Flames and Explosions
An Introduction to Teaching Chemistry from Demonstration-Experiments
by
Book Details
About the Book
Education in chemistry occurs best when the three components of the “Triangle”—an experiment, a description of the experiment, and an explanation of the experiment—are at the same place at the same time. Lectures in a main chemistry building on Mondays, Wednesdays, and Fridays and labs in another building on Tuesdays or Thursdays are not the same experience.
About the Author
Henry E. Bent (1900 - 1986) was a man of admirable traits: an astute research chemist (surprising chemists, e.g., by showing that the iron thiocyanate complex in solution was not, as they thought, an analogue of Fe(CN)6-3, but, rather, chiefly FeSCN+2); an admired academic administrator (the youngest graduate dean in the U.S. at the time of his appointment and twenty-eight years later the oldest one in time of service, co-founder of the American Association of Graduate Deans, and first Director of the Graduate Fellowship Program of the National Defense Education Act); a gifted professor (beloved by generations of Chemistry 1 students and students of advanced inorganic chemistry); an American patriot (measurer during WWII of the vapor pressure of mustard gas, and cultivator of two large victory gardens); an admired citizen (president of Kiwanis during its city-wide tree-planting initiative, chairman of a Unitarian building Fund-Raising Committee, and chauffer for senior citizens on his block to and from Sunday services); architect and builder (of a log cabin, without power tools); and inventor (of theoretical chemical tools and hand-held tools, including a scribe for scribing logs accurately for his chinkless log cabin, described as the finest example of such construction in the U.S.).

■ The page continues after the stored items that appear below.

Simulation summary

La3ZrBi2Sb3 in P63/mcm (wavelength: 633, thickness: 10) was studied in r2SCAN+rVV10, where its b* (yellowness/blueness) equals 0.00, its CIE 1976 a,b chroma equals 2, its solar absorptance of a flat surface equals 49 %, its light transmittance τ_v of a layer of thickness 10 nm under daylight illumination equals 24 %, its hyperbolic bandwidth equals 0.00 eV and its reflectance difference between polarizations at 633 nm equals 4 points.

Ca2CuMgSb4 in P-4m2, #115 (wavelength: 633, thickness: 10) was studied in PBEsol, where its b* (yellowness/blueness) equals -8, its CIE 1976 a,b chroma equals 12, its solar absorptance of a flat surface equals 45 %, its light transmittance τ_v of a layer of thickness 10 nm under daylight illumination equals 44 %, its hyperbolic bandwidth equals 0.64 eV and its reflectance difference between polarizations at 633 nm equals 1 points.

Within PBEsol, CHf2N3Zr2 in R-3m, #166 (wavelength: 800, thickness: 10) is found to have a b* (yellowness/blueness) of 43, a CIE 1976 a,b chroma of 43, a solar absorptance of a flat surface of 26 %, a light transmittance τ_v of a layer of thickness 10 nm under daylight illumination of 69 %, a hyperbolic bandwidth of 0.00 eV and a reflectance difference between polarizations at 800 nm of 3 points.

Hf4CN2S2 in P-3m1 (wavelength: 633, thickness: 10) was studied in PBEsol, where its b* (yellowness/blueness) equals 11, its CIE 1976 a,b chroma equals 14, its solar absorptance of a flat surface equals 47 %, its light transmittance τ_v of a layer of thickness 10 nm under daylight illumination equals 56 %, its hyperbolic bandwidth equals 0.60 eV and its reflectance difference between polarizations at 633 nm equals 23 points.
At the PBEsol+D3(BJ) level, LuCuO2 in #194 (-1.5% (10-10) biaxial strain) shows a calculated smallest direct gap of 2.491 eV.
At the DFT-PBEsol level, W2PtAg in #38 shows a density of states within about 0.2 eV of the Fermi level of 0.823 states/eV per atom, a shear modulus (Hill average) of 89.02 GPa, a Young's modulus (Hill average) of 239.3 GPa, a Poisson's ratio (Hill average) of 0.344, a longitudinal speed of sound in a polycrystal of 4.572 km/s and a transverse speed of sound in a polycrystal of 2.228 km/s.
At the DFT-HSE06 level, Mg2Hg2ZnS5 in #160 (-1.5% (11-20) biaxial strain) shows a lowest optical phonon at the zone centre (negative if imaginary) of 22.93 cm⁻¹.
Experimentally, SrWO4 (I41/a) has a = 5.4, c = 11.91 Å (scheelite type) and a density of 6.354 g/cm³ (scheelite). At the DFT-PBEsol level, scheelite SrWO4 shows a lattice constant a of 5.405 Å, a lattice constant c of 11.84 Å, a density of 6.444 g/cm³, a mean distance to the nearest neighbour of 1.917 Å and a shortest distance from W to another atom of 1.789 Å.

For many years he drove used Franklin air-cooled cars. He was a recipient of his university’s highest honor: its Thomas Jefferson Award. At age 79 he completed a 50 mile walk, planned for 12 hours, in 11 hours, 59 minutes, and 45 seconds. Henry. A. Bent (1926 - ), following in his father’s footsteps, attended Oberlin College and the University of California at Berkeley, where, like his father, he received a PhD in physical chemistry. He has held faculty positions at the universities of Connecticut, Minnesota, Pittsburgh, and N.C. State University; been the recipient of several of his nation’s leading awards in chemical education; has served as chairman of the American Chemical Society’s Division of Chemical Education and its Committee on Professional Training; and is a fellow of the American Association for the Advancement of Science. In his middle 50s he completed a marathon, planned for 3 hours, in 2 hours and 58 minutes.